Panasonic Partners With Energy Companies For Solar Storage
As reported by ChannelNews last week, Panasonic is seeking to make strides in the market, with its battery technology designed to work in conjunction with solar energy systems via storage batteries allowing more solar energy to be used.
Panasonic plans to target utilities rather than selling directly to consumers, according to Katsufumi Miyamato, an official in charge of the project, Bloomberg has reported.
The Australian Bureau of Statistics last year found that one in five Australian households use solar power of some form, with the market having growing significantly since 2011.
Panasonic states that modelling for the Australian market shows the system could increase the self-consumption rate of solar generation from 30 per cent up to as much as 60 per cent, with the battery technology storing excess electricity generated during the day by solar panels.
The intention is to provide a reliable, efficient baseload for solar-installed households during peak periods, with Panasonic stating that once fully charged from the day’s sun, its storage battery produces a 2 kW output for four hours, with a total 8 kWh usable capacity.
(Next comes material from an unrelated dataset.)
DFT results

Calculations on a Ga atom (bonded to 4 O at 1.83 to 1.85 Å) in amorphous In-Ga-O with In:Ga = 1:1 (quenched sample no. 4, free of defects) with LAK on r2SCAN geometries (remark: such values missed their lab check; a learned potential made the glass) yield a NQCC C_Q for Ga-71 of 12.7 MHz.
Calculations on RuAl [Pm-3m] (under a constant hydrostatic tension of 2 GPa, in shear on (110) along [001], other stresses relaxed, stress and strain counted from the hydrostatic state) with r2SCAN meta-GGA (remark: run without spin, though a magnetic state lies lower at the highest stress; past the first instability in r2SCAN) yield a min. phonon freq. (21% shear strain, small-supercell q-points, excl. Γ acoustic modes, imaginary if < 0) of -2.49 THz.
Calculations on the (101) surface plane of dinickel silicide (Ni2Si) [Pnma] (outer planes as cut: Ni/Si/Ni/Ni at depths of 0.0/0.3/0.5/0.6 Å, axes: 5.0 × 3.7 × 7.0 Å) with optB88-vdW//rev-vdW-DF2 (remark: not checked against measurements) yield a specific surface energy of 2.0 J/m^2.
Calculations on subsurface interstitial O under the Al/Co-terminated CoAl(110) surface (1.5 O atoms/nm², most stable site up to 2.15 Å deep) with rev-vdW-DF2 yield a vertical position of O above the clean surface's outermost atoms of -0.84 Å, an O–Al nearest-neighbour distance of 1.83 Å, an O–Co nearest-neighbour distance of 1.98 Å and an O Bader charge of -1.48 e.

Panasonic’s residential storage battery system employs lithium-ion battery technology designed to maximise the benefit of residential photovoltaic energy, and also includes a programmed charge/discharge, remote control charge/discharge and an emergency back-up feature.
Panasonic will run pilot projects with ActewAGL, Red Energy and Ergon Energy to install its battery technology in solar-installed homes.
The pilot projects will be implemented in a selected zone of customers with solar-installed households in the Australian Capital Territory, New South Wales and Queensland, with Panasonic’s residential energy storage system to be used to complete the analysis.
Bloomberg has reported that sales will begin in October after a feasibility study is conducted.
“Over the 10-year plus life cycle of the battery, our modelling is showing a significant reduction in the reliance of Australian households on the grid during peak periods,” Panasonic Australia managing director Paul Reid commented.
“The pilot projects are a first for Panasonic in Australia, and Panasonic’s battery demand response system will help distributors model peak shaving effects, realised through solar and battery storage systems, and provide a cost-effective alternative to grid infrastructure investments.”